Dutch writer Frank Westerman will be speaking to Index on Censorship’s John Kampfner at the Free Word Centre tonight (book here).
Readers may have heard Westerman on Radio 4’s Today programme this morning (listen here), describing how he discovered the first known film of Turkmen people — Kara Bogaz — a Soviet propaganda film from the 1930s, showing how communism brought prosperity and civilisation to the nomadic people.
The film was never actually shown. Why? At the time, Stalin would demand that he be the first person to see all films made in the USSR. The film’s creator, Konstantin Paustovsky (who had adopted the film from his 1932 book), made the mistake of allowing the French communist critic Henri Barbusse see the film. Barbusse subsequently praised Kara Bogaz in the pages of Izvestia, saying it portrayed a “great many authentically socialist moments” (incidentally, Barbusse died just three days after the publication of the review in August 1935).

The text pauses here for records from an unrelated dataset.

DFT results

formula & symmetry & experimental value & method & remark & result \\
\hline
Gd6WO12 & R-3 & - & DFT (r2SCAN) & - & elastic constant (C11) 238 GPa; elastic constant (C12) 119 GPa; elastic constant (C13) 95.3 GPa; elastic constant (C33) 255 GPa; elastic constant (C44) 71.8 GPa; elastic constant (C14) -4.0 GPa \\
Y2Ir4CuP3 & P-4m2 & - & DFT (r2SCAN) & - & elastic constant (C11) 283 GPa; elastic constant (C12) 157 GPa; elastic constant (C13) 158 GPa; elastic constant (C33) 309 GPa; elastic constant (C44) 67.5 GPa; elastic constant (C66) 94.0 GPa \\
C8H7Cl2N3S & P-1 & - & r2SCAN+rVV10 & - & elastic constant (C44) 10.0 GPa; elastic constant (C55) 6.9 GPa; elastic constant (C66) 4.0 GPa; elastic constant (C14) 2.1 GPa; elastic constant (C15) 0.8 GPa; elastic constant (C16) 0.8 GPa \\
NiCr5S8 & P-1 & - & DFT (r2SCAN) & - & elastic constant (C45) 3.2 GPa; elastic constant (C46) -0.9 GPa; elastic constant (C56) 7.5 GPa \\
C4H11NO2 & P2_1/c & - & r2SCAN+rVV10 & - & elastic constant (C46) -0.7 GPa \\
LiSrGaN2 & C2/m & - & DFT (r2SCAN) & - & elastic constant (C46) 2.5 GPa \\
Ni2SbTe2 & P63/mmc & - & r2SCAN+rVV10 & - & elastic constant (C11) 140 GPa; elastic constant (C12) 73.9 GPa; elastic constant (C13) 30.7 GPa; elastic constant (C33) 44.8 GPa; elastic constant (C44) 21.2 GPa \\
BaSi(PO4)2 & C2/m & - & DFT (r2SCAN) & - & elastic constant (C44) 57.9 GPa; elastic constant (C55) 52.7 GPa; elastic constant (C66) 67.7 GPa; elastic constant (C15) -28.4 GPa; elastic constant (C25) -9.7 GPa; elastic constant (C35) -11.9 GPa \\
HfZrO & P2_1/c & - & DFT (r2SCAN) & - & elastic constant (C46) 1.1 GPa \\
Na4CoO3 & Cc & - & r2SCAN+U & - & elastic constant (C11) 75.2 GPa; elastic constant (C12) 42.2 GPa; elastic constant (C13) 35.3 GPa; elastic constant (C22) 96.6 GPa; elastic constant (C23) 33.6 GPa; elastic constant (C33) 76.1 GPa \\
Na3B7O12 & P-1 & - & DFT (r2SCAN) & - & elastic constant (C11) 134 GPa; elastic constant (C12) 40.8 GPa; elastic constant (C13) 11.9 GPa; elastic constant (C22) 95.0 GPa; elastic constant (C23) 24.8 GPa; elastic constant (C33) 69.4 GPa \\
FeNi3 & Pmmm & - & DFT (r2SCAN) & - & elastic constant (C11) 364 GPa; elastic constant (C12) 176 GPa; elastic constant (C13) 79.9 GPa; elastic constant (C22) 293 GPa; elastic constant (C23) 172 GPa; elastic constant (C33) 369 GPa \\
Sc5PtAu4 & P4/mmm & - & DFT (r2SCAN) & - & elastic constant (C11) 163 GPa; elastic constant (C12) 104 GPa; elastic constant (C13) 102 GPa; elastic constant (C33) 162 GPa; elastic constant (C44) 53.4 GPa; elastic constant (C66) 52.6 GPa \\
barium hexafluorogermanate (BaGeF6) & R-3m & - & DFT (r2SCAN) & - & elastic constant (C11) 104 GPa; elastic constant (C12) 43.0 GPa; elastic constant (C13) 29.2 GPa; elastic constant (C33) 128 GPa; elastic constant (C44) 18.8 GPa; elastic constant (C14) 0.3 GPa \\
Mg2Ni3Al9 & C2/c & - & DFT (r2SCAN) & - & elastic constant (C11) 184 GPa; elastic constant (C12) 105 GPa; elastic constant (C13) 53.6 GPa; elastic constant (C22) 187 GPa; elastic constant (C23) 56.8 GPa; elastic constant (C33) 179 GPa \\
palladinite (palladium(II) oxide) & - & - & DFT (r2SCAN) & - & elastic constant (C11) 252 GPa; elastic constant (C12) 94.1 GPa; elastic constant (C13) 162 GPa; elastic constant (C33) 355 GPa; elastic constant (C44) 24.7 GPa; elastic constant (C66) 17.5 GPa \\
rock-salt niobium monocarbide & - & C11 = 620 GPa (rock salt, single crystal), C12 = 200 GPa (rock salt, single crystal), C44 = 150 GPa (rock salt, single crystal) & DFT (r2SCAN) & - & elastic constant (C11) 679 GPa; elastic constant (C12) 130 GPa; elastic constant (C44) 182 GPa \\
MgFe2O5 & Cmcm & - & r2SCAN+U & - & elastic constant (C44) 78.2 GPa; elastic constant (C55) 74.7 GPa; elastic constant (C66) 42.2 GPa \\
Sc3HfIr2 & Pmc21 & - & DFT (r2SCAN) & - & elastic constant (C11) 152 GPa; elastic constant (C12) 100 GPa; elastic constant (C13) 94.7 GPa; elastic constant (C22) 161 GPa; elastic constant (C23) 69.4 GPa; elastic constant (C33) 131 GPa \\
BaGa2Al2 & P4/nmm & - & DFT (r2SCAN) & - & elastic constant (C11) 97.3 GPa; elastic constant (C12) 30.7 GPa; elastic constant (C13) 34.5 GPa; elastic constant (C33) 105 GPa; elastic constant (C44) 41.1 GPa; elastic constant (C66) 42.5 GPa \\
C4H16B2N2 & P-1 & - & r2SCAN+rVV10 & - & elastic constant (C11) 19.0 GPa; elastic constant (C12) 4.7 GPa; elastic constant (C13) 4.1 GPa; elastic constant (C22) 16.2 GPa; elastic constant (C23) 5.2 GPa; elastic constant (C33) 26.5 GPa \\
La4C2Se & R-3m & - & r2SCAN+rVV10 & elastically unstable & elastic constant (C11) 92.4 GPa; elastic constant (C12) 35.1 GPa; elastic constant (C13) 19.6 GPa; elastic constant (C33) 73.2 GPa; elastic constant (C44) -1.4 GPa; elastic constant (C14) 0.4 GPa \\
Sr2CaAuN & P4/mmm & - & r2SCAN+rVV10 & - & elastic constant (C11) 98.7 GPa; elastic constant (C12) 23.1 GPa; elastic constant (C13) 25.5 GPa; elastic constant (C33) 115 GPa; elastic constant (C44) 22.5 GPa; elastic constant (C66) 19.2 GPa \\
Y3NiIn3Ge2 & P-62m & - & DFT (r2SCAN) & - & elastic constant (C11) 127 GPa; elastic constant (C12) 60.1 GPa; elastic constant (C13) 53.0 GPa; elastic constant (C33) 147 GPa; elastic constant (C44) 64.3 GPa \\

Paustovsky and his filmmaking comrades, clearly terrified of the consequences of crossing Stalin, decided to stifle their film, through the odd tactic of stringing out the editing process indefinitely, thereby rendering the film unavailable for release.
Such a small, petty reason for stifling such a significant historical work. But as is often pointed out, tyrannies rule not through consistency, but through capriciousness. The subjugated must never know whether they’re on the right side or not from one day to the next.